I think this is exactly the same just different order? Alternatively to
avoid the array of attach[] the bpf_program__replace() could take the fd/id
like

   link = bpf_program__replace(prog, fw2, subprog_btf_id0))
   prog = bpf_program__from_link(link)
   link = bpf_program__replace(prog, fw2, subprog_btf_id0))

I slightly prefer using multiple replace() calls it feels somewhat similar
to the for each map loops I use today to replace map fds. If multiple replace()
calls are allowed it seems that it would work in original example and in the
case where fw1.o and fw2.o are loaded first.

Was that more clear?

> I think the amount of explicit libbpf api calls should be brought to minimum.

Sounds good to me. On my TODO list to see if some of the map handling
parts we have make sense in libbpf context. For example we have
routines to do map fd replacement which, as noted above, feels
similar to replacing functions.

> The .c program should have enough information about what it wants to link to
> and what it exposes to outside. imo standard C style should work. If BPF
> function is 'static' it cannot be used as helper by other BPF program. If it's
> non-static (global) then it can be. The main headache to resolve is the scope
> of search for libbpf to do. I think from libbpf api side it should look like:
>
>    obj = bpf_object__open("helpers.o", attr);
>    bpf_object__load(obj);
>    // kernel loads and verifies all funcs in helpers.o. They are not attached
>    // to anything yet.
> 
>    main = bpf_object__open("main.o", attr);
>    // libbpf needs to figure out what main.o needs to link to.
>    // If libbpf can do static linking it should, otherwise it will link
>    // into funcs that were loaded as part of helpers.o
>    // libbpf will adjust call insns in main.o with
>    // (prog_fd_of_helpers, btf_id_of_that_helper_func)
>    bpf_object__load(main);

I think this is better than my proposal above. I didn't just delete my
example because I think if we allow multiple replace() calls then we get
extra flexibility without really creating much extra complexity. The
open/load helpers.o case would be the normal flow for using dynamic
linking and if folks want to replace/remove functions they can use above.
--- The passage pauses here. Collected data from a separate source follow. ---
Computed values

Calculations on a neutral missing O atom in CrGaO3 [R3c] (40-site supercell, all Δμ = 0 relative to the elemental phases) with LDA (remark: doubtful: it includes the strain energy of another functional's geometry) yield an energy of formation of 5.33 eV. Calculations on a neutral missing Sn atom in ilmenite cadmium metastannate [R-3] (30-site supercell, all Δμ = 0 relative to the elemental phases) with PBE yield an energy of formation of 10.28 eV. Calculations on a neutral Au-on-Cu antisite (next to 8 Au and 4 Cu) in Cu3Au5 [I4/mmm] (32-atom cell, Au-rich growth conditions) with SevenNet-l3i5 (machine-learned potential) yield an energy of formation of -0.16 eV. Calculations on neutral O in an interstitial position in copper (Cu) (27-site supercell, all Δμ = 0 relative to the elemental phases) with PBEsol yield an energy of formation of 0.43 eV. Calculations on a neutral missing Si atom (site 3 of 3) in HfZrCu2Si4 [P4mm] (32-site supercell, all Δμ = 0 relative to the elemental phases) with PET-OMat-S (machine-learned potential) yield an energy of formation of 2.02 eV. With PBEsol, we obtain for a neutral vanadium-on-Hf antisite (site 2 of 2) in Hf2TiVO8 [P1] (36-site supercell, all Δμ = 0 relative to the elemental phases) (remark: doubtful: it relaxed to a cell whose proportions differ from the given one's by over 8%) an energy of formation of 3.04 eV. Calculations on a neutral Li interstitial in SnSi5C6 [P3m1] (48-atom cell, from the pure elements) with SevenNet-l3i5 (machine-learned potential) yield an energy of formation of 1.34 eV. Calculations on a neutral missing Cd atom in defect chalcopyrite cadmium gallium telluride (35-site supercell, all Δμ = 0 relative to the elemental phases) with PBE yield an energy of formation of 2.26 eV. Calculations on a neutral missing Si atom (site 4 of 4) in SnGe7Si4 [P3m1] (36-site supercell, all Δμ = 0 relative to the elemental phases) with PBEsol yield an energy of formation of 2.22 eV. With PBE, we obtain for a neutral Nb-on-Ru antisite in L12 NbRu3 (32-atom cell, Ru-rich growth conditions) an energy of formation of 0.96 eV. With PET-OMat-S (machine-learned potential), we obtain for neutral H in an interstitial position in L12 Ni3Fe (32-atom cell, Fe-rich growth conditions) an energy of formation of 0.11 eV. Calculations on a neutral missing Se atom (site 5 of 7) in GeBiSb3Se7 [P3m1] (36-site supercell, all Δμ = 0 relative to the elemental phases) with r2SCAN (remark: doubtful: it includes the strain energy of another functional's geometry) yield an energy of formation of 1.37 eV. Calculations on a neutral missing Rb atom in RbMnSb [P4/nmm] ((001) biaxial strain ε = -1.5% (indexed on the ordered crystal's axes), 24 atoms per cell, elemental reference states) with MACE-MPA-0 (machine-learned potential) yield an energy of formation of 0.71 eV. With PBEsol, we obtain for a neutral S-on-W antisite in a sheet of tungsten(IV) sulfide (WS2) (36-atom cell, W-rich growth conditions) (remark: doubtful: it includes the strain energy of another functional's geometry) an energy of formation of 7.05 eV. With MACE-MPA-0 (machine-learned potential), we obtain for neutral H in an interstitial position in SnGeSi2O8 [Imm2] (36-site supercell, all Δμ = 0 relative to the elemental phases) an energy of formation of 0.47 eV. Calculations on neutral H in an interstitial position in NbWSe4 [P-6m2] (24-site supercell, all Δμ = 0 relative to the elemental phases) with optB88-vdW (remark: doubtful: it includes the strain energy of another functional's geometry) yield an energy of formation of -0.64 eV. Calculations on a neutral missing Cd atom in CdScInO4 [R3m] (28-site supercell, all Δμ = 0 relative to the elemental phases) with PW91 (remark: doubtful: it includes the strain energy of another functional's geometry) yield an energy of formation of 5.27 eV. Calculations on a neutral missing Si atom (site 5 of 5) in SnSi5Ge6 [Pm] (24-site supercell, all Δμ = 0 relative to the elemental phases) with LAK (remark: doubtful: it includes the strain energy of another functional's geometry) yield an energy of formation of 2.57 eV. Calculations on a neutral missing Se atom in RbLuSe2 [R-3m] (28-site supercell, all Δμ = 0 relative to the elemental phases) with PBE+D3(BJ) (remark: doubtful: it includes the strain energy of another functional's geometry) yield an energy of formation of 4.85 eV. With vdW-DF-C09, we obtain for a neutral missing Pd atom in LiPd [P-6m2] (36-atom cell, Li-rich growth conditions) (remark: doubtful: it includes the strain energy of another functional's geometry) an energy of formation of 1.19 eV. Calculations on a neutral Ti vacancy in Hf2Zr3TiN6 [P3m1] (48-atom cell, from the pure elements) with MACE-MPA-0 (machine-learned potential) yield an energy of formation of 2.94 eV. Calculations on a neutral missing Ta atom (next to 3 S and 3 Se) in Ta2Mo2SSe7 [P3m1] (36-site supercell, all Δμ = 0 relative to the elemental phases) with PBE+D3(BJ) yield an energy of formation of 4.23 eV. With PET-OMAD-S (machine-learned potential), we obtain for a neutral missing Ir atom in C15 YIr2 (24-atom cell, Ir-rich growth conditions) an energy of formation of 2.32 eV. Calculations on a neutral Sn-on-I antisite in Sn6As3I2Cl [C2/m] (36-site supercell, all Δμ = 0 relative to the elemental phases) with PET-OMAD-S (machine-learned potential) yield an energy of formation of 1.12 eV. With LDA, we obtain for a neutral As-on-P antisite in ZnSiPAs [R3m] (28-site supercell, all Δμ = 0 relative to the elemental phases) an energy of formation of 0.42 eV. With PBEsol, we obtain for a neutral Si vacancy (site 3 of 3) in MoSi3C4 [P3m1] (32-atom cell, from the pure elements) an energy of formation of 5.72 eV. Calculations on a neutral In self-interstitial in InGa3Se4 [P3m1] (referenced to the elemental phases, 32 atoms per supercell, biaxial ε∥ = -1% in (0001)) with PET-OMat-S+D3(BJ) (machine-learned potential) yield an energy of formation of 1.57 eV. With MS2, we obtain for a neutral Al-on-vanadium antisite in vanadium aluminium carbide MAX phase [P6_3/mmc] (32-site supercell, all Δμ = 0 relative to the elemental phases) (remark: doubtful: it includes the strain energy of another functional's geometry) an energy of formation of 1.42 eV. Calculations on a neutral N vacancy (site 3 of 6) in In5GaN6 [P3m1] (36-atom cell, from the pure elements) with MACE-MPA-0 (machine-learned potential) yield an energy of formation of 1.10 eV. With PBEsol, we obtain for a neutral N interstitial in rock-salt ZrN [Fm-3m] (32-atom cell, Zr-rich) an energy of formation of 6.96 eV. With RPBE, we obtain for a neutral missing Mn atom in ilmenite-type MnNiO3 (40-site supercell, all Δμ = 0 relative to the elemental phases) (remark: doubtful: it includes the strain energy of another functional's geometry) an energy of formation of 5.58 eV. With LDA, we obtain for a neutral N self-interstitial in GaAl3N4 [Pm] (32-site supercell, all Δμ = 0 relative to the elemental phases) (remark: doubtful: it includes the strain energy of another functional's geometry) an energy of formation of 3.79 eV.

Simulation summary

With DFT-HSE06, we obtain for Li2In2S3Se (C2) a mean distance from the Li site to its 4 nearest neighbours of 2.473 Å.
Calculations on BaNiSn2Ge (I4mm) with DFT-r2SCAN yield a resistivity times mean free path, ρλ (along c) of 23.81 10⁻¹⁶ Ω m².
With DFT-PBEsol, we obtain for KLi5Bi2 (P3m1) (remark: without LO-TO splitting) a highest zone-center phonon frequency of 419 cm⁻¹.
With DFT-PBEsol, we obtain for In2Al2NAs3 (P3m1) (at the lattice parameters of In2Al2NP3) a lowest optical phonon at the zone centre (negative if imaginary) of 27.19 cm⁻¹.
Calculations on C6Br4O6Ru2 (C2/m) (at 2 GPa) with r²SCAN+D3(BJ) yield a longest distance from Ru to its first shell of neighbours of 1.899 Å and a change in volume of -10.32 %.
Calculations on GeSi7C2 (R3m) with PET-MAD-S 1.6 (machine-learned potential) yield a formation energy of 0.31 eV per atom.
Calculations on K2Li2TiTe4 (C222) with r²SCAN+D3(BJ)-ATM yield a formation energy of -1.14 eV per atom.
Calculations on PbSWO6 (P3) with rMS-RPBEl yield a formation energy of -1.39 eV per atom.
Calculations on SrTaN2 (R-3m) with DFT-HSE06 yield a density of states within about 0.2 eV of the Fermi level of 0.278 states/eV per atom and a mean Fermi velocity of 6.811 10⁵ m/s.
Calculations on Zr2As (I4/mmm) (at 4 gigapascals) with DFT-r2SCAN yield a lattice constant a of 3.904 Å, a lattice constant c of 15.08 Å, a density of 7.438 g/cm³, a mean distance to the nearest neighbour of 2.755 Å, a shortest distance from As to its first shell of neighbours of 2.753 Å and a longest distance from As to its first shell of neighbours of 2.856 Å.
With HISS, we obtain for Pb2SeTe (P4/nmm) ((001) plane strained biaxially by +2.4%, remaining dimensions unchanged) a lowest optical phonon at the zone centre (negative if imaginary) of -64.72 cm⁻¹.
Calculations on BaCaS2 (P63/mmc) with HISS yield a lowest optical phonon at the zone centre (negative if imaginary) of 60.51 cm⁻¹.
Calculations on CdZn2STe2 (I-4m2) (+3% uniaxial deformation along [001], cell otherwise fixed) with DFT-PBEsol (remark: without LO-TO splitting) yield a highest zone-center phonon frequency of 249 cm⁻¹.
With DFT-r2SCAN, we obtain for CrB-type ScSi (under uniaxial strain of -3% in the [010] direction) a lowest optical phonon at the zone centre (negative if imaginary) of 201.3 cm⁻¹.
With DFT-r2SCAN, we obtain for ZnCu2 (Fd-3m) a volume of 12.8 Å³ per atom.
With rev-vdW-DF2, we obtain for CTe2 (Pa-3) (at 3 gigapascals) (remark: doubtful: the differences between the cells may be largely numerical noise or rounding; without LO-TO splitting) a highest zone-center phonon frequency of 1051 cm⁻¹.
Calculations on Sc2AuIn (P4/mmm) (at 1 gigapascals) with HSE03 yield a density of states within about 0.2 eV of the Fermi level of 0.433 states/eV per atom.
With DFT-PBEsol, we obtain for BaCaMg2In2 (P-3m1) an elastic constant C33 of 46.86 GPa, an elastic constant C44 of 17.50 GPa, a Drude plasma energy (mean over directions) of 3.229 eV, a Drude plasma energy (in the basal plane) of 3.311 eV, a Drude plasma energy (along c) of 3.061 eV and a resistivity times mean free path, ρλ (mean over directions) of 23.95 10⁻¹⁶ Ω m².
With DFT-r2SCAN, we obtain for MgZr2N (C2/m) (remark: doubtful) a volume of 18.0 Å³ per atom.
Calculations on AsSeBr (P63mc) with r²SCAN+D3(BJ) (remark: without LO-TO splitting) yield a highest zone-center phonon frequency of 272 cm⁻¹.
Calculations on Al2SeS (P3m1) with HSE06+D3 (remark: without LO-TO splitting) yield a highest zone-center phonon frequency of 486 cm⁻¹.
With B1WC, we obtain for Ba2CN2F2 (P-3m1) (at the lattice parameters of Sr2CN2F2) a theoretical smallest direct gap of 5.565 eV.
With DFT-PBEsol, we obtain for Be2Zn2Se3S (Cm) a bulk modulus of 75 GPa.
With DFT-PBEsol, we obtain for Cu2ZnSiS2Te2 (C2) (ε_biax = -1.5% in the (001) plane) a lowest optical phonon at the zone centre (negative if imaginary) of 61.80 cm⁻¹.
Calculations on BaPtTe (P63/mmc) with PET-OMAD-S (machine-learned potential) yield a volume of 28.2 Å³ per atom.
Calculations on Na2SrSbF (P4/mmm) with DFT-HSE06 yield a volume of 23.5 Å³ per atom.
With DFT (LDA), we obtain for HfAl5 (Cmmm) (remark: doubtful: it includes the strain energy of another functional's geometry) a formation energy of -0.22 eV per atom.
With PET-OMat-S (machine-learned potential), we obtain for SmNi2P2 (Fmmm) a formation energy of -1.02 eV per atom.
With DFT-r2SCAN, we obtain for BeZn2Se3 (Imm2) a volume of 20.8 Å³ per atom.
Calculations on ZrAl7 (Fm-3m) with DFT-r2SCAN yield a volume of 16.8 Å³ per atom.
Calculations on Pb3SeTe2 (Immm) (ε_biax = +2% in the (001) plane) with DFT (LDA) yield a volume of 32.0 Å³ per atom.
As measured, Ta2Se (P4/nmm) has a volume of 18.67 Å³/atom (diffraction). With r²SCAN+D3(BJ), we obtain for Ta2Se (P4/nmm) a volume of 18.7 Å³ per atom.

Computed values

compound  symmetry  system  measured  theory  remark  result
orthorhombic ordered Hf₀.₂₅Zr₀.₅Ti₀.₂₅Si  Pmm2  -  -  GGA-PBE  -  density of states within about 0.2 eV of the Fermi level 0.406 states/eV per atom
tetragonal Ti₂HF  P4̄m2  -  -  MACE-MPA-0 (machine-learned potential)  doubtful: it relaxed to a cell whose proportions differ from the given one's by over 8%  shear modulus (Hill average) 36.55 GPa; Young's modulus (Hill average) 100.3 GPa; elastic constant C11 178.5 GPa; elastic constant C12 65.94 GPa; elastic constant C13 142.4 GPa; elastic constant C33 239.2 GPa
tetragonal ordered Cd₀.₂₅Hg₀.₇₅Br₂  P4̄2m  under biaxial strain of +1% in the (001) plane  -  PBE+D3(BJ)  -  energy relative to the unstrained cell 0.305 meV/atom; mean in-plane stress, positive in tension 0.163 GPa
trigonal TiSi₇C₈  P3m1  under biaxial strain of -4.5% in the (0001) plane  -  DFT-LDA  -  lattice constant a 2.945 Å; lattice constant c 20.65 Å; density 3.647 g/cm³; mean distance to the nearest neighbour 1.831 Å; shortest distance from Ti to its first shell of neighbours 1.932 Å; longest distance from Ti to its first shell of neighbours 2.038 Å
orthorhombic ordered Mg₀.₅Zn₀.₅O  Pmn2₁  under biaxial strain of +0.8% in the (001) plane  -  PET-OMat-S (machine-learned potential)  -  energy relative to the unstrained cell 1.025 meV/atom; mean in-plane stress, positive in tension 1.628 GPa
tetragonal Fe₃Pt₂Co₃  P4̄m2  under biaxial strain of -0.5% in the (001) plane  -  GGA-PBE  -  net magnetic moment 1.8 μB per atom
orthorhombic MnFeNi  Fmm2  -  -  GGA-PBEsol  -  density of states within about 0.4 eV of the Fermi level 1.350 states/eV per atom; largest spin moment on one atom 1.937 μB
orthorhombic ordered PbZr₀.₅Ti₀.₅O₃  Amm2  +1% [100] uniaxial strain  -  DFT-LDA  doubtful  mean electron effective mass 0.45 electron masses
NiZnGa2  P-3m1  at 4 GPa  -  GGA-PBEsol  -  change in volume -3.993 %
CuPt-ordered InAs₀.₅Sb₀.₅  R3m  +1% equibiaxial strain in (101̄0), other strain components zero  -  GGA-PBEsol  doubtful  density of states within about 0.2 eV of the Fermi level 0.038 states/eV per atom
4H-BaMnO₃  -  under biaxial strain of -1.5% in the (112̄0) plane  unstrained BaMnO3 (4H, P63/mmc): a = 5.638, c = 9.224 Å; unstrained BaMnO3 (β, hexagonal, P63/mmc): density = 6.07 g/cm³ (pycnometry)  GGA-PBEsol  not the ground state  lattice constant a 5.567 Å; lattice constant c 9.046 Å; density 6.492 g/cm³; mean distance to the nearest neighbour 2.075 Å; shortest distance from Mn to its first shell of neighbours 1.893 Å; longest distance from Mn to its first shell of neighbours 1.917 Å
tetragonal Si₂P₂O  I4/mmm  -  -  PBE+D3  -  density of states within about 0.2 eV of the Fermi level 0.213 states/eV per atom
RbBiO2  R-3m  -  -  HSE  -  theoretical smallest direct gap 2.707 eV
orthorhombic Ta₂WGe₆  C222  -  -  RPBE  -  density of states within about 0.2 eV of the Fermi level 0.319 states/eV per atom
trigonal ordered W₀.₅Mo₀.₅S₀.₅Te₁.₅  P3m1  -  -  r2SCAN+rVV10  -  theoretical smallest direct gap 0.457 eV
trigonal ordered InTe₀.₂₅Se₀.₅S₀.₂₅  P3m1  -1.2% [11̄00] uniaxial strain  -  PBE+D3(BJ)  -  lattice constant a 4.039 Å; lattice constant c 16.70 Å; density 5.428 g/cm³; mean distance to the nearest neighbour 2.673 Å; shortest distance from S to its first shell of neighbours 2.576 Å; longest distance from S to its first shell of neighbours 2.586 Å
trigonal ordered Sn₀.₂₅Ge₀.₃₇₅Si₀.₃₇₅  P3m1  -  -  GGA-PBEsol  without LO-TO splitting  highest zone-center phonon frequency 441 cm⁻¹
rhombohedral YAl₃O₆  R3  -  -  DFT-LDA  -  mean electron effective mass 0.44 electron masses
cubic V₆AlSb  Pm3̄  cell parameters taken from Nb₆AlSb  -  GGA-PBE  -  mean distance from the V site to its 14 nearest neighbours 3.053 Å
hexagonal Li₂Pt  P6₃/mmc  -  Li2Pt (P6/mmm): volume = 13.46 Å³/atom (diffraction)  MACE-MPA-0 (machine-learned potential)  -  volume 14 Å³ per atom
trigonal TiTaNbC₃  P3̄m1  P3̄m1 configuration, 33% heteroatomic pairs  -  GGA-PBEsol  -  density 9.314 g/cm³; mean distance to the nearest neighbour 2.189 Å; lattice constant a 3.113 Å; lattice constant c 15.20 Å
rhombohedral ordered In₀.₅Ga₀.₅Se₀.₅Te₀.₅  R3m  under biaxial strain of -2.4% in the (0001) plane  -  PBE+D3(BJ)  -  volume 29 Å³ per atom
cubic Mo₆CuPt  Pm3̄  -  -  MACE-MPA-0 (machine-learned potential)  without LO-TO splitting  highest zone-center phonon frequency 181 cm⁻¹
ordered In₀.₅Ga₀.₅S  -  2D sheet, uniaxially strained by +1% along a shortest lattice vector, transverse dimensions unchanged  -  GGA-PBE  -  electron affinity 4.5 eV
rev-vdW-DF2 run on scission of CHNH2* into CNH2* and H* on the (100) face of the δ phase of Ni2Si terminated by Ni (axes b < a < c) (remark: this method missed its lab check) finished: activation barrier relative to the adsorbed reactant = 0.77 eV
DFT (r2SCAN) run on InGaZnO4 (amorphous, low density, 5.53 g/cm³), O atom (bonded to 3 In; 2.82 Å from the defect) at interstitial H (charge +1; as a hydroxyl; nearest metals Zn at 2.3 Å, Zn at 2.4 Å, In at 2.5 Å, Ga at 2.7 Å and Ga at 3.4 Å) (remark: such values missed their lab check; a learned potential made the glass) finished: ¹⁷O quadrupolar coupling constant C_Q = 5.60 MHz, η (EFG) = 0.28
r2SCAN+rVV10 with HSE06 band edges run on 2H-WSe2, As interstitial (As_i) (remark: a lower state may be missing; a further charge may be stable) finished: lowest stable charge state q = -1 e
RPBE//rev-vdW-DF2 run on reaction Ru(acac)3(g) + 19/2 O3(g) → Ru(s) + 9 CO2(g) + 6 CO(g) + 21/2 H2O(g), acac: acetylacetonate (remark: this method missed its lab check, putting depositions too far uphill) finished: electronic energy change of the reaction, ΔE = -66.83 eV, reaction free energy ΔG(T = 200 °C, p_i = 1 bar for each gas) = -77.60 eV, reaction free energy ΔG(T = 300 °C, p_i = 1 bar for each gas) = -79.81 eV, reaction free energy ΔG(T = 400 °C, p_i = 1 bar for each gas) = -81.98 eV
HSE06 on r2SCAN+rVV10 geometries run on Be-doped m-HfO2 (P21/c), 3.12 cat% Be, with 1.56% compensating O vacancies, epitaxially strained to the (111) plane of the polar phase at 0% biaxial strain, in its own lowest-energy orientation, single Hf31BeO63 SQS (remark: not checked against measurements; the monoclinic phase is strongly distorted) finished: calculated energy gap (counting any defect levels) = 5.72 eV
ωB97X-D3(BJ) run on gaseous AlMe(dmae)⁻, singlet, anion of: (2-dimethylaminoethoxo)(methyl)aluminium finished: zero point energy (ZPE) = 4.889 eV
ωB97M-V/SMD//B3LYP-D4 with no outer waters run on [Ru(CH3N5)(OH)2(H2O)3]⁺(aq), octahedral, doublet, ligand bound by 1 ring N, protonated at ring N; ligand, in any protonation state: 5-aminotetrazolate finished: q_IAO(Ru) = 1.28 e, intrinsic atomic orbital charge on the 5-aminotetrazolate ligand = 0.25 e, mean IAO charge of the hydroxo ligands = -0.51 e, mean IAO partial charge on the H₂O ligands = 0.16 e, most positive H atomic charge (IAO) = 0.439 e, spin population on Ru = 0.85
HSE06-D3//r2SCAN+rVV10 run on dried amorphous SiO2 with strained, exposed Si sites, 1.4 free OH/nm² and adsorbed TaCl5, molecularly adsorbed at 0.69 per nm² (remark: the same calculation in r2SCAN+rVV10 missed its lab check; one small patch, and a learned potential made the glass; the surface is metastable, as it has a lower form; at best metastable, as a reacted form is lower in r2SCAN+rVV10; a bond of the surface opens) finished: adsorption energy (negative if bound) = -1.43 eV
DFT (r2SCAN) run on beta-Si3N4, Re-on-Si substitution (Re_Si), net spin moment: 0 μB for charge -3, 1 μB for charge -4 (remark: one charge is never the lowest (negative U); an unsure charge correction; such values missed their lab check) finished: free-to-bound emission linewidth at 0 K (hole capture in charge state -4) = 0.47 eV
collision-limit rate theory on CCSD(T)//ωB97X-D3(BJ) run on protonolysis reaction InCl3(g) + N2H4(g) → In(NH2NH)Cl2(g) + HCl(g) (remark: the same calculation in ωB97M-V missed its lab check on rates; no saddle was found, and the real rate may be far lower; the pair may be trapped as a complex) finished: base-10 logarithm of an upper limit to the limiting high-pressure rate constant k_∞ in cm³ molecule⁻¹ s⁻¹ at 100 °C = -21.6, base-10 logarithm of an upper limit to the limiting high-pressure rate constant k_∞ in cm³ molecule⁻¹ s⁻¹ at 200 °C = -19.0, base-10 logarithm of an upper limit to the limiting high-pressure rate constant k_∞ in cm³ molecule⁻¹ s⁻¹ at 300 °C = -17.3, base-10 logarithm of an upper limit to the limiting high-pressure rate constant k_∞ in cm³ molecule⁻¹ s⁻¹ at 400 °C = -16.1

One question, in this case if helpers.o is removed after main what happens?
Will main.o also be removed because it will no longer have helpers.o or will
it somehow keep a reference to helpers.o which would break the
uni-directional graph below. FWIW it makes sense to me to just tear the
entire thing down. That is a clear rule user space can follow and organize
as needed it also avoids any strange case where things get stuck with ref
counts.

So I think you have two APIs, the case where the kernel handles it and
the other case where user uses replace() calls to do the dynamic linking
as in original example.

> 
> 
> > > Not sure I follow. Both fw1.o and fw2.o will have their own prog ids.
> > > fw1_prog->aux->linked_prog == rootlet_prog
> > > fw2_prog->aux->linked_prog == rootlet_prog
> > > Unloading and detaching fw1.o will make kernel to switch back to placeholder
> > > subprog in roolet_prog. I believe roolet_prog should not keep a list of progs
> > > that attached to it (or replaced its subprogs) to avoid circular dependency.
> > > Due to that detaching roolet_prog from netdev will stop the flow of packets
> > > into fw1.o, but refcnt of rootlet_prog will not go to zero, so it will stay in
> > > memory until both fw1.o and fw2.o detach from rootlet.o.
> > 
> > I would expect detaching rootlet prog from netdev to _detach_ the rootlet
> > program. Because it happens to be linked to two other object shouldn't
> > impact this IMO.
> > 
> > The first transition is clear,
> > 
> >   detaching fw1.o -> rootlet runs placeholder
> > 
> > But second case
> > 
> >   detach rootlet -> ???
> > 
> > Both fw1.o and fw2.o in this case are object files with their own lifetime
> > which can be pinned/unpinned, etc. I see it makes the implementation a bit
> > more difficult but should be doable.
> 
> detach rootlet - is simply detaching rootlet. It's no longer executing.
> Hence fw1 doesn't see packets anymore. Both rootlet.o and fw1.o stay
> in kernel memory, because libxdp.so didn't unload fw1.o yet and fw1
> keeps rootlet.o alive in memory, because it tracks it as dependency.
> When refcnt drops to zero everywhere all of them gets unloaded and memory freed.
> Same thing when fw1.o and fw2.o did bpf_prog_get(rootlet.o) once for each.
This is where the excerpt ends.